We can set up and run the feflow model using the guidance on borehole configuration (mesh points) etc. However, comparison with Earth Energy Designer for balanced or unbalanced monthly energy loads shows that the higher the energy rate, the higher the difference between the Feflow solution and EED.

Also, when running a constant energy extraction / injection we find the Feflow solution to go to a steady-state very rapidely. This is for instance the case when comparing with an FLS or EED constant energy simulation (several years) but also for a thermal response test data set (about 100 hours).

As it is important that we understand the behaviour of Feflow without natural ground water advection, we hope the forum can give us some suggestions / references how to set up and run the model.
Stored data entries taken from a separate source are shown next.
DFT results

At the hybrid DFT (HSE06) level, Zr replacing Y (next to 3 Bi, 2 Ga and 10 Y) in intermetallic Y10Ga3Bi3 (P-62m, #189) (substituted fraction x = 1/20) shows a density of electronic states g(E) within roughly 0.4 eV on either side of the Fermi level of 0.470 states/eV per atom.
According to hybrid DFT (HSE06), P replacing S (site 3 of 3) in BaAu2SiS3Se (P1, #1) (x_P = 16.7%) has a theoretical width of the largest electronic gap close to EF of 1.191 eV and a theoretical highest occupied to lowest unoccupied eigenvalue gap of 0.000 eV.
According to rev-vdW-DF2, Ta replacing W (site 2 of 2) in niobium tungsten molybdenum sulfide (NbW2MoS8) (Pmm2, #25) (substituted fraction x = 1/4) has a substitutional energy of -0.66 eV.
According to hybrid DFT (HSE06), W replacing Ti (14-fold site) in Ti2Ni2Cu2InAl (P-4m2, #115) (substituted fraction x = 1/8) has a density of electronic states g(E) within roughly 0.4 eV on either side of the Fermi level of 0.265 states/eV per atom.
According to DFT (PBEsol), the (100) surface of Sr4PbSe5 (I4/m) (14.7 Å film) has a theoretical energy band gap of 1.93 eV.
At the MS1 level, La replacing Sr (14-fold site) in intermetallic Sr3Mg2 (P4/mbm, #127) (substituted fraction x = 1/24) (remark: doubtful: it includes the strain energy of another functional's geometry) shows a substitutional energy of 0.52 eV.
According to hybrid DFT (HSE06), N replacing O in radium scandium platinum oxide (Ra2ScPtO6) (Fm-3m, #225) (substituted fraction x = 1/24) (remark: doubtful: the cells may be in different spin or electronic states, so their differences needn't come from the stated change) has a substitutional energy of 3.90 eV.
According to DFT (PBEsol), the (100) surface plane of lanthanum ruthenium nickel arsenide (LaRuNiAs2) (P4/nmm, #129) (film thickness 6.4 Å) has an E_surf of 1.44 J m⁻².
According to DFT (r2SCAN), Mg2Ge2SeS2Te3 (Cm, #8) has a volume of 27.2 Å3/atom.
At the DFT (PBEsol) level, the (10-10) surface plane of intermetallic Fe3Co2Pt (P-3m1, #164) (film thickness 3.5 Å) shows a WF of 4.21 eV.
According to DFT (r2SCAN), Ta2Nb2As3P5 (P1) has a volume of 16.8 Å3/atom.
At the r²SCAN+rVV10 level, neutral antisite Ga on the Pt sublattice in intermetallic PtNi2Ga (I-4m2, #119) (32 atoms per supercell, pure elements as reference) shows a defect formation energy of -0.03 eV.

{"formula": "amorphous 10:1:1 indium-gallium-zinc oxide", "case": "O atom (bonded to 4 In; 2.91 Å from the defect) at interstitial H (charge +1; as a hydroxyl; nearest metals In at 2.5 Å, In at 2.7 Å, Ga at 2.7 Å, In at 2.8 Å and In at 2.9 Å)", "xc": "DFT-r2SCAN", "remark": "not checked against measurements; a learned potential made the glass; includes a lasting rearrangement of the glass; without the cell's charged background, about 0.2 eV higher per unit of positive charge; with the core hole its sign may differ", "initial-state O 1s binding-energy shift (relative to its element's mean in the defect-free film) [eV]": 0.51, "initial-state O 1s binding-energy shift (relative to the same atom without the defect) [eV]": 0.29}
{"formula": "amorphous oxide of In and Ga in the atomic ratio 3:1", "case": "O atom (bonded to 3 In and 1 Ga; 3.57 Å from the defect) at interstitial H (charge +1; as a hydroxyl; nearest metals In at 2.6 Å, In at 2.7 Å, In at 2.8 Å, Ga at 2.9 Å and In at 3.5 Å)", "xc": "DFT-r2SCAN", "remark": "not checked against measurements; a learned potential made the glass; without the cell's charged background, about 0.2 eV higher per unit of positive charge; with the core hole its sign may differ", "initial-state O 1s binding-energy shift (relative to its element's mean in the defect-free film) [eV]": 0.66, "initial-state O 1s binding-energy shift (relative to the same atom without the defect) [eV]": 0.24}
{"formula": "amorphous oxide of Ga and Zn in the atomic ratio 2:1", "case": "O atom (bonded to 2 Ga and 1 Zn; 3.31 Å from the defect) at an O vacancy holding one H (charge +1; as H on metal; the missing O was bonded to 3 Ga; nearest metals Ga at 1.8 Å, Ga at 2.0 Å, Ga at 2.3 Å, Ga at 3.3 Å and Zn at 3.4 Å)", "xc": "DFT-r2SCAN", "remark": "not checked against measurements; a learned potential made the glass; without the cell's charged background, about 0.2 eV higher per unit of positive charge; with the core hole its sign may differ", "initial-state O 1s binding-energy shift (relative to its element's mean in the defect-free film) [eV]": 0.13, "initial-state O 1s binding-energy shift (relative to the same atom without the defect) [eV]": 0.02}
{"formula": "amorphous 2:1:3 indium-gallium-zinc oxide", "case": "interstitial H (charge -1)", "xc": "DFT-r2SCAN", "remark": "not checked against measurements; a learned potential made the glass; without the cell's charged background, about 0.2 eV higher per unit of positive charge; with the core hole its sign may differ; some sites aren't minima in HSE06; some sites include a lasting rearrangement of the glass; most sites probably have a lower form", "initial-state O 1s binding-energy shift (averaged over the O within 4 Å of the defect, relative to the same atoms without it, mean over 8 sites) [eV]": -0.09, "initial-state O 1s binding-energy shift (averaged over the O within 4 Å of the defect, relative to the same atoms without it, lowest of 8 sites) [eV]": -0.15, "initial-state O 1s binding-energy shift (averaged over the O within 4 Å of the defect, relative to the same atoms without it, highest of 8 sites) [eV]": 0.01}
{"formula": "amorphous In-Ga-Zn oxide (In:Ga:Zn = 2:1:2)", "case": "O atom (bonded to 1 Ga and 3 Zn; 3.37 Å from the defect) at an O vacancy (charge 0; the missing O was bonded to 1 In, 1 Ga and 2 Zn; nearest metals Zn at 1.6 Å, Ga at 1.8 Å, Zn at 1.8 Å, In at 2.9 Å and Zn at 3.4 Å)", "xc": "DFT-r2SCAN", "remark": "not checked against measurements; a learned potential made the glass; with the core hole its sign may differ", "initial-state O 1s binding-energy shift (relative to its element's mean in the defect-free film) [eV]": 0.07, "initial-state O 1s binding-energy shift (relative to the same atom without the defect) [eV]": -0.17}
{"formula": "amorphous 1:2:1 indium-gallium-zinc oxide", "case": "O atom (bonded to 1 In, 2 Ga and 1 Zn; 2.92 Å from the defect) at an O vacancy (charge 0; the missing O was bonded to 3 Ga; nearest metals Ga at 1.5 Å, Ga at 1.7 Å, Ga at 2.6 Å, Ga at 3.4 Å and Zn at 3.4 Å)", "xc": "DFT-r2SCAN", "remark": "not checked against measurements; a learned potential made the glass; with the core hole its sign may differ", "initial-state O 1s binding-energy shift (relative to its element's mean in the defect-free film) [eV]": 0.58, "initial-state O 1s binding-energy shift (relative to the same atom without the defect) [eV]": -0.13}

As an example the following graphs shows the feflow and EED solution for contant heat injection:



Thank you !

Henk Witte

Posted Fri, 11 Sep 2020 05:55:48 GMT by Peter Schätzl Grundwassermodellierer
It's hard to find out what the difference is between the results without playing with the models. I'd recommend to modify parameters one by one to see whether the two results can be brought closer together. I've never directly compared EED and FEFLOW, but at the time the BHE were introduced into FEFLOW, the results were thoroughly cross-checked with CFD simulations. The rapid development towards the steady state points towards one of the storage parameters, and I'd think it might be in the aquifer rather than in the borehole (as I'd expect the borehole to have shorter influence only). Could it be different assumptions for fluid/solid heat capacity in the aquifer (and porosity, of course)?